• **About this exercise**
Beginning with the very first line, please reproduce the entries exactly through the line containing "One run is the wall time to compute the 12-atom".

• **Task material**
Computed properties of SnMoS4 (Pmmn)

The starting structure is that of MoS2 (P6_3/mmc), with 1/2 of the Mo replaced by Sn in one ordered arrangement.

How was it computed?
VASP relaxed the cell in PBE+D3(BJ), with PBE PAW potentials (S, Mo_sv, Sn_d), a 450 eV cutoff, Gaussian smearing of 0.1 eV.

Computing times, on virtual CPUs of a shared server
Method | k-points | One run
PBE+D3(BJ) (VASP) | 10×3×5 | 3.6 min on 2 CPUs
One run is the wall time to compute the 12-atom cell from scratch, at fixed geometry with those k-points, plus any analysis of its bands, orbitals and charges, which differs between methods.

The density of states is a broadened average over interpolated bands, and can be 20% or more from the value at the Fermi level itself. The formation energy's elemental references include the S8 molecule. The k-mesh alone can make changes of about 3% in the density of states, so its trend here is hardly resolved.

Where are the atoms?
The crystal is orthorhombic (Pmmn). Its primitive cell in fractional coordinates:
a, b, c = 3.346, 11.518, 6.212 Å; α, β, γ = 90°, 90°, 90°
S 0.5 0.3684 0.5484
S 0 0.1316 0.4516
S 0.5 0.6316 0.5484
S 0 0.8684 0.4516
S 0 0.364 0.1136
S 0.5 0.136 0.8864
S 0 0.636 0.1136
S 0.5 0.864 0.8864
Mo 0.5 0 0.5931
Mo 0 0.5 0.4069
Sn 0 0 0.0909
Sn 0.5 0.5 0.9091

What does the calculation predict?
Property | PBE+D3(BJ)
Formation energy (eV/atom) | −0.445
Volume per atom (Å³) | 19.95
Density of states within 0.4 eV of E_F (states/eV per atom) | 0.37

It has no band gap in PBE+D3(BJ), and the states at the Fermi level are mainly Mo d and S p.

Trigonal Hf5Ga2Ge3 from first principles

Hf5Ga2Ge3 was modelled from Hf5Ga2C3 (R-3m; itself a constructed crystal) by replacing C by Ge.

How was it computed?
We optimised the atoms and lattice with plane-wave r2SCAN in VASP, keeping the symmetry. For comparison we relaxed it with PBEsol (VASP) and the machine-learned potential MACE-MPA-0.

Computing times, on virtual CPUs of a shared AMD EPYC server
Method | k-points | One run
r2SCAN (VASP) | 9×9×9 | 3.9 min on 16 CPUs
PBEsol (VASP) | 9×9×9 | 2.2 min on 16 CPUs
mBEEF (VASP) | 9×9×9 | 5.7 min on 12 CPUs
MACE-MPA-0 | n/a | under 1 s on 1 CPU
One run is the wall time to compute the 10-atom cell from scratch, at fixed geometry with those k-points, plus any analysis of its bands, orbitals and charges, which differs between methods.

The density of states is a broadened average over interpolated bands, and can be 20% or more from the value at the Fermi level itself.

Where are the atoms?
The crystal is trigonal (R-3m). Its primitive cell in POSCAR format:
Hf5Ga2Ge3
1.0
0 1.865 -3.2303
0 -3.7301 0
-16.7736 0 2.1536
Ge Ga Hf
3 2 5
Direct
0 0.5 0.5
0.7308 0.3654 0.0962
0.2692 0.6346 0.9038
0.1981 0.0991 0.2972
0.8019 0.9009 0.7028
0 0 0
0.3958 0.1979 0.5937
0.6042 0.8021 0.4063
0.5413 0.2707 0.812
0.4587 0.7293 0.188

What does the calculation predict?
Property | Method and value
Formation energy (eV/atom) | r2SCAN gives −0.478, PBEsol gives −0.441, MACE-MPA-0 gives −0.399
Volume per atom (Å³) | r2SCAN gives 20.21, PBEsol gives 19.75, MACE-MPA-0 gives 20.38
Bulk modulus (GPa) | MACE-MPA-0 gives 93
Density of states at E_F (states/eV per atom) | r2SCAN gives 0.38, PBEsol gives 0.46

It has no band gap in r2SCAN, and the states at the Fermi level are mainly Hf d.

What is known of its stability?
At 0 K, MACE-MPA-0 finds no imaginary vibration in a supercell of 40 atoms.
Crystal record: TiRhPt (P63/mmc)

The starting structure is a calculated one from the Alexandria database (agm003610885).

Method
The geometry is from r2SCAN (our DFT code, 500 eV cutoff) under symmetry constraints. Values from the hybrid HSE06 (our DFT code) follow a separate relaxation.

Computing times, on virtual CPUs of a shared AMD EPYC server
Method | k-points | One run
r2SCAN (our DFT code) | 9×9×7 | 39 s on 1 CPU
OFR2 (VASP) | 9×9×7 | not given
revTPSS (VASP) | 9×9×7 | not given
HSE12s (our DFT code) | 7×7×6 | 25 s on 4 CPUs
HSE06 (our DFT code) | 7×7×6 | 25 s on 4 CPUs
PBEsol+DMFT (w2dynamics) | 16×16×10 | not given
One run is the wall time to compute the 6-atom cell from scratch, at fixed geometry with those k-points, plus any analysis of its bands, orbitals and charges, which differs between methods. DMFT's k-points and times are for primitive cells, which can have fewer atoms, and one run covers its bands and all the iterations of its loop.

The plasma energy is the unscreened one, from the bands' slopes on the Fermi surface, which was sampled on a fine grid of its own, and not on the k-mesh. It is not the plasmon's energy, which is shifted by transitions between bands. Among metals that have been measured, Drude fits to optical data mostly come within 10% of such values for simple and noble metals. They are up to about 40% lower for transition metals and their compounds, and lower still for strongly correlated ones. The mean over directions is a root mean square. Spin-orbit coupling can matter with Pt: in tests on metals with 5d elements, it lowered the plasma energy by 5% typically and 17% at most. The resistivity is only the part that phonons cause in a perfect, ordered crystal, by the Boltzmann equation with harmonic phonons and no thermal expansion. In tests, half of 74 compounds measured 1.1 to 2 times r2SCAN's value, or 1.2 to 2.1 times PBEsol's, in part from their defects. A quarter measured more, carbides often several times as much, and a few about a third less than was computed. Spin-orbit coupling is left out, and can matter with Pt: in tests with Ta, W, Re, Ir and Pt, leaving it out put the resistivity 4 to 36% low. The mean over directions is the inverse of the mean conductivity, and is near a polycrystal's value. HSE06 tends to make a metal's bands too wide and its moments too large, so a GGA is often nearer to measurement.

Structure
The crystal is hexagonal, P63/mmc (No. 194), with a = 4.337 Å, c = 5.427 Å. Its sites are Ti 2c (1/3, 2/3, 1/4); Rh 2d (2/3, 1/3, 1/4); Pt 2a (0, 0, 0).

Stability
At 0 K, r2SCAN finds no imaginary vibration in a supercell of 192 atoms, though the machine-learned potential PET-MAD-S 1.6 finds it unstable, with imaginary vibration in a supercell of 48 atoms (down to 44i cm⁻¹).

Properties
Method | Formation energy (eV/atom) | Volume per atom (Å³) | Resistivity from phonons at 300 K (mean over directions), in μΩ cm | Drude plasma energy (mean over directions), in eV
r2SCAN | −0.868 | 14.73 | 44.5 | 3.58
HSE06 | −0.979 | 14.59 | n/a | n/a

It has no band gap in r2SCAN, and the states at the Fermi level are mainly Ti d and Rh d. It has none in HSE12s or HSE06 either. Dynamical mean-field theory (PBEsol+DMFT in w2dynamics; U = 4.5 eV and J = 0.67 eV on Rh d; U = 3.7 eV and J = 0.57 eV on Ti d) describes the paramagnet at 600 K. Such results depend on U and J. The paramagnet is a Fermi liquid. It has a mass enhancement of 1.1 and no large unscreened d moment.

Computed properties of Pt2NiCd (C2/m)

The starting structure is that of PtAu (R-3m), with Au replaced by equal parts of Ni and Cd in one ordered arrangement.

Method
VASP relaxed the cell in LDA, with PBE PAW potentials (Ni, Cd, Pt), a 450 eV cutoff, Gaussian smearing of 0.1 eV. A copy was also relaxed with the machine-learned potential PET-OMat-S.

Computing times, on virtual CPUs of a shared server
Method | k-points | One run
LDA (VASP) | 15×15×8 | 2.5 min on 2 CPUs
r2SCAN (VASP) | 15×15×8 | 9.5 min on 8 CPUs
PET-OMat-S | n/a | under 1 s on 1 CPU
One run is the wall time to compute the 4-atom cell from scratch, at fixed geometry with those k-points, plus any analysis of its bands, orbitals and charges, which differs between methods.

The density of states is a broadened average over interpolated bands, and can be 20% or more from the value at the Fermi level itself. The properties listed below are for a state with no moment on Ni. The Fermi velocity is from interpolated bands, which at times puts it 10 to 20% too low.

Structure
The crystal is monoclinic (C2/m). Its primitive cell in POSCAR format:
Pt2NiCd
1.0
4.527 -1.3852 -0.1106
4.527 1.3852 -0.1106
-0.8857 0 4.6312
Ni Cd Pt
1 1 2
Direct
0.5 0.5 0.5
0 0 0
0.7585 0.7585 0.2625
0.2415 0.2415 0.7375

Stability
At 0 K, PET-OMat-S finds no imaginary vibration in a supercell of 32 atoms.

Properties
Property | LDA | PET-OMat-S
Formation energy (eV/atom) | −0.115 | −0.121
Volume per atom (Å³) | 14.45 | 15.40
Bulk modulus (GPa) | n/a | 173
Density of states at E_F (states/eV per atom) | 0.97 | n/a
Mean Fermi velocity (10⁵ m/s) | 3.4 | n/a

It has no band gap in LDA, and the states at the Fermi level are mainly Ni d and Pt d.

• **Answer for this exercise**
Computed properties of SnMoS4 (Pmmn)

The starting structure is that of MoS2 (P6_3/mmc), with 1/2 of the Mo replaced by Sn in one ordered arrangement.

How was it computed?
VASP relaxed the cell in PBE+D3(BJ), with PBE PAW potentials (S, Mo_sv, Sn_d), a 450 eV cutoff, Gaussian smearing of 0.1 eV.

Computing times, on virtual CPUs of a shared server
Method | k-points | One run
PBE+D3(BJ) (VASP) | 10×3×5 | 3.6 min on 2 CPUs
One run is the wall time to compute the 12-atom cell from scratch, at fixed geometry with those k-points, plus any analysis of its bands, orbitals and charges, which differs between methods.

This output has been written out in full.